Now consider that your grandparents made those very same sacrifices, as did their parents before them, all the way back to that day when God first said “Let us make man in our own image” and instructed his new creatures to be fruitful and multiply. Think of all those generations of selfless love that embraced every challenge on your list so that you could be here, reading this.

So Go, Given Unto Others What Has Been Given You

What, then, does it mean to do unto others as you would have done unto you—as was done unto you? How do you treat others the way you yourself have been treated and have profoundly benefited from? The answer is quite clear, along with what that answer says about those of us who have refused to do so.

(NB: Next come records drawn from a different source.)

Within RPBE + harmonic transition-state theory on rescaled r2SCAN geometries and vibrations, interstitial H (H$_{\mathrm{i}}$) diffusion in Mo$_2$C in Pbcn (no tunneling, in the fastest direction, along [001]) (remark: not checked against measurements) is found to have a log10 of the diffusivity in m²/s (100 °C) of -14.4, a log10 of the diffusivity in m²/s (400 °C) of -10.7, a log10 of the diffusivity in m²/s (800 °C) of -9.1, an activation energy of diffusion (Arrhenius slope at 400 °C) of 0.59 eV and a log10 of the diffusion prefactor D0 in m²/s (400 °C) of -6.3.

Calculated properties

Q: What does r2SCAN meta-GGA give for TaWTcC$_2$N (P3m1)?
A: The calculated energy gap is 0.00 eV.

Task: estimate the r2SCAN meta-GGA result for a (1 0 0)-oriented surface of Sc$_5$Pt$_2$In$_4$ (Pbam).
Answer: surface energy σ 1.35 J m-2

Q: What does r2SCAN meta-GGA give for Sb at infinite dilution in CsCl-type TiRu?
A: The enthalpy of solution of Sb is -0.55 eV, the E$_{sol}$(Sb) at the solubility limit is 0.03 eV, the Sb-induced volume change per dopant atom is 4.0 Å³ and the binding energy between a vacancy and a solute Sb atom is 0.29 eV.

Q: What does r²SCAN+U give for CrWO4 (P21/c)?
A: The highest magnetic moment on any atom is 2.48 μ_B, the magnetisation μ$_{0M}$ is 0.73 T and the FM stabilisation energy against the most favourable competing order is 9 meV per magnetic atom.

Task: estimate the DFT (PBEsol) result for a (1 1 0)-oriented surface of Ti$_8$SnO (C222$_1$).
Answer: surface energy σ 2.07 J m-2

Q: What does r2SCAN meta-GGA give for a (0 0 1)-oriented surface of InGaZrSn$_4$O$_{13}$ (C2/m)?
A: The surface energy σ is 1.16 J m-2.

Task: estimate the r²SCAN+rVV10 result for AgGaTeSe (I2$_1$2$_1$2$_1$).
Answer: E$_f$ -0.39 eV/atom

Q: What does r²SCANh give for Ag$_3$CuIn$_2$(SO$_4$)$_6$ (P$\bar{1}$)?
A: The E$_f$ is -1.34 eV/atom.

Task: estimate the r²SCAN+rVV10 result for ReBr$_3$ (P2$_1$/m).
Answer: E$_f$ -0.44 eV/atom
Experimentally, ReBr3 (phase not stated) has a formation enthalpy of -167 kJ/mol.

Task: estimate the r²SCAN+U result for wolframite-type MnMoO$_4$.
Answer: E$_f$ -2.07 eV/atom
As measured, MnMoO4 (C2/m) has a formation enthalpy of -290.7 kcal/mol (298 K).

Task: estimate the r²SCAN+rVV10 result for SiAsSe (P2$_1$/c).
Answer: E$_f$ -0.31 eV/atom

Q: What does rev-vdW-DF2 give for SnTe (Pnma)?
A: The net spin moment is 0.00 μ_B/atom.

Calculated properties

[HSE06 with spin-orbit coupling where it matters, at 300 K] Cd2ZnO3 [Imm2]: conduction-band DOS effective mass from HSE06 = 0.18 m₀
[DFT (r2SCAN)] InAl2P3 [Cc]: calculated density = 3.28 g/cm3, signed distance to the hull of all other phases (positive above) = 3 meV atom⁻¹, atomisation energy per atom = 3.91 eV/atom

Simulation summary

* HgGeSe (Pmn2₁, #31), (100)-oriented surface, 7.8 Å thick film: HSE electron affinity 4.05 eV
* PtMn₃Nb₂ (R3̄m, #166), neutral point defect Mn_Pt, supercell size: 24 atoms: GGA-PBEsol (remark: doubtful) net spin moment of the cell 1.581 μB
* ordered Ba₀.₇₅Sr₀.₂₅, slab model of the (001) surface, ~14 Å slab cut parallel to {110} of the cubic parent structure, with Ca occupying the outermost Ba sites: HSE calculated band gap 0.00 eV
* M-TaYO₄, point defect Sn_Ta, substitution level 1/4: optPBE-vdW (remark: doubtful: it includes the strain energy of another functional's geometry) substitution energy 7.00 eV
* CrPS₄ (C2/m, #12): r²SCAN calculated widest gap near the Fermi level 1.266 eV, calculated gap between filled and empty levels 1.266 eV [observed: optical gap = 1.4 eV (optical absorption edge)]
* IrMg₂Si₂ (P4/mbm, #127), neutral point defect Siᵢ, 40-atom cell, chemical potentials of the pure elements: GGA-PBEsol formation energy 0.36 eV
* Al₅As₂P₂Sb (Imm2, #44): GGA-PBEsol (remark: doubtful) electron effective mass 0.32 m_e
* MnLiKCl₆ (P312, #149), (112̄0)-oriented surface, 12.5 Å thick film: GGA-PBEsol surface energy 0.28 J/m2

formula	symmetry	case	theory	remark	result
InAt3	C2/m	-	rVV10	-	hole mass (harmonic mean over directions) 0.991 m_e
Cu2Al2SeTe3	C2, No. 5	-	DFT (LDA)	-	hole mass (harmonic mean over directions) 0.237 m_e
Ga2Al2As3Sb	Cmm2, No. 35	-	PBEsol+D3(BJ)	-	hole mass (harmonic mean over directions) 0.115 m_e
PbGe3Se2Te2	Cm, No. 8	-	DFT-r2SCAN	doubtful	hole mass (harmonic mean over directions) 0.315 m_e
lithium lutetium sulfide (LiLuS2)	I4_1/amd, No. 141	-	LDA (VWN)	-	hole mass (harmonic mean over directions) 0.514 m_e
Fr2Ga2As2O	C2/m, No. 12	-	DFT-r2SCAN	doubtful	hole mass (harmonic mean over directions) 1.738 m_e
SrAlGaTe4	I222	-	TASK	doubtful	hole mass (harmonic mean over directions) 0.345 m_e
potassium lithium palladium chloride (KLiPdCl6)	P312, No. 149	-	DFT-PBEsol	-	hole mass (harmonic mean over directions) 4.185 m_e; shear modulus (Hill average) 6.72 GPa; Young's modulus (Hill average) 17.57 GPa; elastic constant C11 28.44 GPa; elastic constant C12 11.53 GPa
cadmium mercury beryllium sulfide (Cd2HgBeS4)	R3m, No. 160	-	DFT-PBEsol	-	hole mass (harmonic mean over directions) 0.323 m_e
indium gallium aluminum nitride (InGa3Al2N6)	Pmm2, No. 25	-	DFT-r2SCAN	-	hole mass (harmonic mean over directions) 0.659 m_e; shear modulus (Hill average) 105.2 GPa; Young's modulus (Hill average) 266.1 GPa; Poisson's ratio (Hill average) 0.265; Vickers hardness (empirical estimate) 15.88 GPa
SiSbH	R3m, No. 160	-	OFR2	doubtful	hole mass (harmonic mean over directions) 0.270 m_e
BeInAlSe3S	P1	-	DFT-r2SCAN	-	hole mass (harmonic mean over directions) 0.540 m_e; highest zone-centre vibration of the computed cell 505.6 cm⁻¹; energy of mixing from BeInAlSe4 and BeInAlS4 in the I-4 structure 3.754 meV/atom
MgCdC2N4	R-3m	1 + 1 superlattice	MS2	-	hole mass (harmonic mean over directions) 1.188 m_e
CsRb4Cl5	Immm	-	DFT-r2SCAN	doubtful	hole mass (harmonic mean over directions) 1.694 m_e
Li2CdGeSe4	I-42m, No. 121	-	PBEsol+D3	-	hole mass (harmonic mean over directions) 0.715 m_e
Sr2LaTaSe6	R-3	-	DFT-PBEsol	-	hole mass (harmonic mean over directions) 0.330 m_e; shear modulus (Hill average) 19.74 GPa; Young's modulus (Hill average) 52.56 GPa; elastic constant C11 90.54 GPa; elastic constant C12 46.41 GPa
SrZn2P2	P-3m1	-	rev-vdW-DF2	-	hole mass (harmonic mean over directions) 0.195 m_e
NaCaBi	F-43m	-	LDA (VWN)	-	hole mass (harmonic mean over directions) 1.636 m_e
cesium lithium zinc oxide (CsLiZnO2)	I-4m2, No. 119	-	DFT-HSE06	doubtful	hole mass (harmonic mean over directions) 2.585 m_e
SnGe2As3	Cm, No. 8	-	r2SCAN+D3(BJ)	-	hole mass (harmonic mean over directions) 0.383 m_e; highest zone-centre vibration of the computed cell 290.4 cm⁻¹; energy of mixing from GeAs and SnAs in the C2/m structure 16.20 meV/atom
NaTlSe2S	Cm, No. 8	-	DFT (LDA)	-	hole mass (harmonic mean over directions) 0.226 m_e
CsH2I	Pmmn, No. 59	-	r2SCAN+D3(BJ)	doubtful	hole mass (harmonic mean over directions) 1.735 m_e
scandium aluminum arsenide (ScAl4As5)	I-4, No. 82	-	DFT-PBEsol	-	hole mass (harmonic mean over directions) 0.530 m_e; shear modulus (Hill average) 24.16 GPa; Young's modulus (Hill average) 64.84 GPa; elastic constant C11 93.95 GPa; elastic constant C12 52.21 GPa
scandium aluminum nitride (Sc5Al3N8)	Immm, No. 71	-	DFT-r2SCAN	-	hole mass (harmonic mean over directions) 0.399 m_e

First-principles data

crystal & symmetry & method & result \\
\hline
ThGeTe & I4/mmm & AM05 & volume 26.2 Å³/atom \\
Zn$_3$Ca$_2$Se$_2$Te$_3$ & R3m & hybrid DFT (HSE06) & calculated smallest direct gap 1.369 eV \\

Compound & Symmetry & Functional & Electronic density of states at the Fermi level N(E_F) [per eV per atom] \\
\hline
Pd4SnGe3 & Pm & r2SCAN meta-GGA & 0.27 \\
La2NiRhSn4 & Amm2 & r2SCAN meta-GGA & 0.46 \\
Ac4SiS3 & I4/mmm & r²SCAN+rVV10 & 0.37 \\
Sc4SbTe3 & Cmmm & r²SCAN+rVV10 & 0.61 \\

Calculated properties

PBE+D3(BJ) predicts that a 2D form of ordered PtSSe0.5Te0.5 [P3m1] (3 ML) (remark: doubtful) has a work function of 5.75 eV.

r²SCAN gives the (11-20) surface of RuNi [R-3m] (thickness t = 6.5 Å) a work function of 4.62 eV.

LDA predicts that the (11-20) surface of Si2CGe [R3m] (thickness t = 6.9 Å) has a work function of 4.61 eV.

r²SCAN predicts that the (110) surface of TiRuNiAl [P4mm] (thickness t = 10.7 Å) has a work function of 4.56 eV.

GGA-PBEsol gives a (111) film of Fe3Ni (about 8 Å thick, with Mo for the outermost Fe) a work function of 5.27 eV.

In experiments on Pb (Fm-3m), the work function is 4.14 eV (photoelectric). GGA-PBEsol gives the (0001) surface of hcp Pb [P63/mmc] (thickness t = 14.9 Å) a work function of 3.83 eV.

PW91 predicts that the (100) surface of RuPb2 [P42/mnm] (thickness t = 13.5 Å) has a work function of 3.92 eV.

r²SCAN predicts that a thin (001)-oriented layer of Ag (ca. 10 Å thick, outermost silver exchanged for titanium) (remark: doubtful) has a work function of 3.89 eV.

r²SCAN gives the (010) surface of IrGe [Pnma] (thickness t = 5.3 Å) a work function of 4.90 eV.

GGA-PBE gives the (010) surface of ordered In0.5Ga0.5N [R-3m] (thickness t = 7.9 Å) a work function of 4.51 eV.

LDA predicts that the (100) surface of FeB-type HfSi (thickness t = 6.8 Å) has a work function of 2.76 eV.

When SiC (4H, P63mc) is measured, the work function is 4.5 eV. PBE+D3(BJ) predicts that the (10-10) surface of SiC [P63/mmc] (thickness t = 7.5 Å) has a work function of 6.03 eV.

Q: What does PET-OMat-S (machine-learned potential) give for orthorhombic MoNbSi$_{6}$Ta in P222$_{1}$, orthorhombic (P2221-ordered, unlike-pair fraction 0%)?
A: The volume is 14.3 Å³ per atom.

Task: estimate the r2SCAN meta-GGA result for cubic ordered In$_{0.75}$Ga$_{0.25}$Bi in P-43m, cubic.
Answer: density of states within about 0.2 eV of the Fermi level 0.067 states/eV per atom

Task: estimate the PW91 result for trigonal CoCuPd in P-3m1, trigonal (under biaxial strain of +1.5% in the (0001) plane, other dimensions fixed).
Answer: net magnetic moment 0.65 μB per atom

Task: estimate the DFT (PBE) result for rhombohedral ordered Sn$_{0.2}$Si$_{0.8}$C in R3m, rhombohedral (at p = 6 GPa).
Answer: change in volume -2.959 %

Q: What does PBE+D3(BJ) give for hexagonal ordered W$_{0.5}$Mo$_{0.5}$SSe in P-6m2, hexagonal (uniaxial strain ε = +0.75% along [1-100])?
A: The volume is 18.6 Å³ per atom.

Task: estimate the DFT (PBE) result for tetragonal CMg$_{6}$NZn$_{2}$ in P4/mmm, tetragonal.
Answer: bulk modulus 65 GPa

Task: estimate the DFT (PBE) result for Rh2O3(II)-type aluminum oxide.
Answer: theoretical smallest direct gap 5.314 eV
In experiments on Al2O3 (sapphire, R-3c), the band gap is 9.0 eV (300 K).

Q: What does DFT (PBEsol) give for trigonal C$_{3}$NbTaTi in P-3m1, trigonal (at p = 4 GPa)?
A: The volume is 10.5 Å³ per atom.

Simulation summary

* Cr4InGeN2 (#187): r²SCAN mean imaginary part of the interband dielectric function from 800 to 2500 nm 32
* intermetallic Fe4Rh (#139): r²SCAN mean imaginary part of the interband dielectric function from 800 to 2500 nm 31
* TaNbCTe2 (#156): r2SCAN+rVV10 mean imaginary part of the interband dielectric function from 800 to 2500 nm 25
* intermetallic TiRh3Ga2 (#123): r²SCAN mean imaginary part of the interband dielectric function from 800 to 2500 nm 28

Computed values

Calculations on ZnFe$_2$La$_6$ (Immm) with r²SCAN yield a product of resistivity and electron mean free path along the least favourable axis of 43.1 ×10⁻¹⁶ Ω m² and a current spin polarization of 14 %.

Calculations on CuK$_2$CsO$_2$ (I4/mmm) with r²SCAN yield a conduction-band effective mass of 0.89 m_0.

Calculations on NpLiCsTe3 (#63) with r²SCAN+rVV10 yield a net magnetization of 0.00 μB per atom.

Calculations on In4GaBi (Immm) with r²SCAN yield an abs. cross section per particle volume (small sphere in water, 400–700 nm) of 6.1 μm²/μm³ and an abs. cross section per particle volume (small sphere in water, 700–1350 nm) of 1.7 μm²/μm³.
Computed values

## orthorhombic O8 Ti3 Zr1 (space group Amm2)
SevenNet-l3i5 (machine-learned potential) results
average volume per atom: 13.1 A^3/atom

## trigonal O3 Sn1 Zn2 (space group P3m1)
MACE-MPA-0 (machine-learned potential) results
E_f: -1.36 eV per atom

DFT results

GGA-PBEsol run on orthorhombic LaVO3 (remark: not the ground state) finished: cell parameter a = 5.496 angstrom, unit-cell edge length b = 7.771 angstrom, c = 5.489 angstrom; vs observed: a = 7.842 Å (perovskite, doubled cubic or pseudocubic cell, 8 ABX3 formulas, on the paper's own axes)
MGGAC run on Nb2VAu (P4/mmm), (110) surface, 4.6 Å film finished: WF = 4.31 eV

DFT results

(001)-oriented orthorhombic PtPdZn₂ surface (space group Cmcm), t_film = 8.1 Å by PBEsol → γ_surf 1.74 J/m^2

If we refuse to be generous even to our own flesh and blood, then we haven’t even cleared level one.

Selfish people like us may talk a good game about generosity, but if we refuse to be generous even to our own flesh and blood, then we haven’t even cleared level one. Having children is the only way to make love a sustainable resource.

To be sure, parents will eventually find out that their children are a blessing and that everything they sacrificed was well worth what they’ve gained. Nevertheless, it’s hard to perceive the reward beforehand. It requires a leap of faith—a willingness to make the sacrifice without truly understanding the benefits. But the moral reality that we ought to make that sacrifice should be plain to us.

In light of the way we were loved by those who came before us, our long list of reasons comes to naught. Whether we admit it or not, the choice we face is this: Do we take the millennia of love that were poured out on us and consume every last drop until it’s gone? Or do we pay it forward by continuing to pass that love along to future generations?

Only one of those choices conforms to the Golden Rule. Choose wisely.